__Task directions__
Decide whether each statement agrees with the 2019 ambient albums list below. For each, answer yes or no and quote the deciding words from the list. 1. Neighborhoods was first released in 1974. 2. Variations on Darkness consists of three tracks. 3. Krzysztof Penderecki is a Portuguese composer.

__Exercise passage__
------------------------------------------------

2019 – The Year in Review – Top Albums (Ambient)

A 2019 Year in Review list of albums that primarily skew towards the ambient, electronic, experimental and instrumental. I created a separate list for 2019 because I found myself increasingly turning to such records throughout the year. Part of the allure would definitely have to be the meditative, relaxing quality of many such recordings. Another might have been simply a kick I got on, after years of only occasionally listening to the odd Brian Eno ambient masterwork. Behold, the list:

15 Ernest Hood

15. Ernest Hood – Neighborhoods

A re-issue of an album originally released in 1974, assembled from a mesmerizing array of found sounds, field recordings and proto-ambient electronic music, Neighborhoods truly evokes a memory of times past. The auditory equivalent of being teleported back to a time without the internet, cellular phones and a myriad of digital devices with screens. Unencumbered by such modern niceties, the album streams past at a laconic pace, and, not unlike Midnight Cowboy, one of my favorite films first viewed in 2019 (and celebrating its 50th anniversary), it possesses the distinct quality of being a coherent slice of life, perfectly captured in the moment.

14 Sigur Rós

14. Sigur Rós – Variations on Darkness

Consisting of two, 20+ minute long tracks, Variations on Darkness is assembled from unreleased Sigur Rós material, as well as various multitracks of songs culled from the band’s back catalogue. The music was premiered at the Nordur og nidur festival, and utilized as a soundtrack to choreographed performances from the Iceland Dance Company. Cavernous and shot through with a palpable sense of foreboding, Variations on Darkness made for a terrific soundtrack to any daily news dump from 2019.

13 Górecki

13. Beth Gibbons, The Polish National Radio Symphony Orchestra & Krzysztof Penderecki – Henryk Górecki: Symphony No. 3 (Symphony of Sorrowful Songs)

Beth Gibbons is the lead vocalist for Portishead. Krzysztof Penderecki is a Polish composer whose work has been featured in films, most notably The Exorcist and The Shining. Here, they take on Polish composer Henryk Górecki’s famous Symphony No. 3. A sprawling, mournful piece of composition, the Symphony of Sorrowful Songs plays like the score to the denouement of a Sam Mendes picture.

------------------------------------------------

__Data section__
Calculated properties

| compound | case | functional | remark | result |
|---|---|---|---|---|
| AlHCl2 on the (0001) surface of ruthenium | - | rev-vdW-DF2 | this method missed its lab check | adsorption energy (negative if bound) -2.93 eV; formation energy (against Al(s), HCl(g) and H2(g)) -4.60 eV |
| hydroxylated wurtzite ZnO(10-10) with 3.0 terminal OH, 3.0 bridging OH and 3.0 H2O per nm², with CF4 adsorbed | coverage 0.75 per nm², intact | rev-vdW-DF2//r2SCAN+rVV10 | not checked against measurements | adsorption energy (negative if bound) -0.20 eV |
| H2 on the (211) surface of rhodium | - | optB88-vdW//rev-vdW-DF2 | the same calculation in rev-vdW-DF2 missed its lab check | adsorption energy (negative if bound) -0.52 eV |
| atomic O adsorbed on bare cubic TaN(100), distorted | coverage 0.65 per nm² | rev-vdW-DF2 | the same calculation in r2SCAN+rVV10 missed its lab check; distant slab atoms move, so it may depend on the cell's size; the thin slab distorts; the surface is metastable, as it has a lower form; a bond of the surface opens | adsorption energy (negative if bound) -6.86 eV; adsorption energy (against half a free O2 molecule) -3.78 eV |
| WO2Cl2 adsorbed on hydroxylated α-cristobalite SiO2(101) with 4.9 single Si–OH groups per nm² | coverage 0.61 per nm², intact | RPBE-D3//r2SCAN+rVV10 | the same calculation in r2SCAN+rVV10 missed its lab check | adsorption energy (negative if bound) -0.68 eV |
| ZrCl4 adsorption on NH2- and H-covered Si(100)-2×1, one NH2 and one H per dimer, all NH2 on the same side of the row | coverage 0.85 per nm², intact | RPBE-D3//r2SCAN+rVV10 | not checked against measurements | adsorption energy (negative if bound) -1.54 eV |
| H2O adsorbed on hydroxylated α-Al2O3(0001), with 5.1 terminal OH and 5.1 bridging OH per nm² | coverage 0.73 per nm², intact | HSE06-D3//r2SCAN+rVV10 | not checked against measurements | adsorption energy (negative if bound) -0.97 eV |
| RuCp2 adsorbed on Ge(100)-(2×1), with one OH and one H on each dimer, and every OH on the same side of the row | coverage 0.78 per nm², intact | ωB97M-V//r2SCAN+rVV10 | not checked against measurements | adsorption energy (negative if bound) -0.71 eV |
| C2H2 adsorbate on dimerized Si0.5Ge0.5(100), 2×1 reconstruction, every dimer atom carrying exactly one H | coverage 0.82 per nm², intact | HSE06-D3//r2SCAN+rVV10 | not checked against measurements; one random arrangement of the alloy; at best metastable, as a reacted form is lower in r2SCAN+rVV10 | adsorption energy (negative if bound) -0.21 eV |
| N2O adsorbed on fluorinated bixbyite In2O3(111) with 10.1 F per nm² | coverage 0.56 per nm², intact | r2SCAN+rVV10 | not checked against measurements; one of several forms of this termination | adsorption energy (negative if bound) -0.55 eV |
| C2H6 adsorbed on AlN(0001), with NH2 on three in four of the top Al atoms and NH3 on the rest | coverage 1.00 per nm², intact | r2SCAN+rVV10 | not checked against measurements; the slab has an unscreened polarization field | adsorption energy (negative if bound) -0.21 eV |
| H2 adsorbed on Si-terminated MnP-type RhSi(011) (axes b < a < c) | - | rev-vdW-DF2 | this method missed its lab check | adsorption energy (negative if bound) -0.05 eV |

------------------------------------------------

__Problem solution__
1. Yes: "A re-issue of an album originally released in 1974"
2. No: "Consisting of two, 20+ minute long tracks"
3. No: "Krzysztof Penderecki is a Polish composer"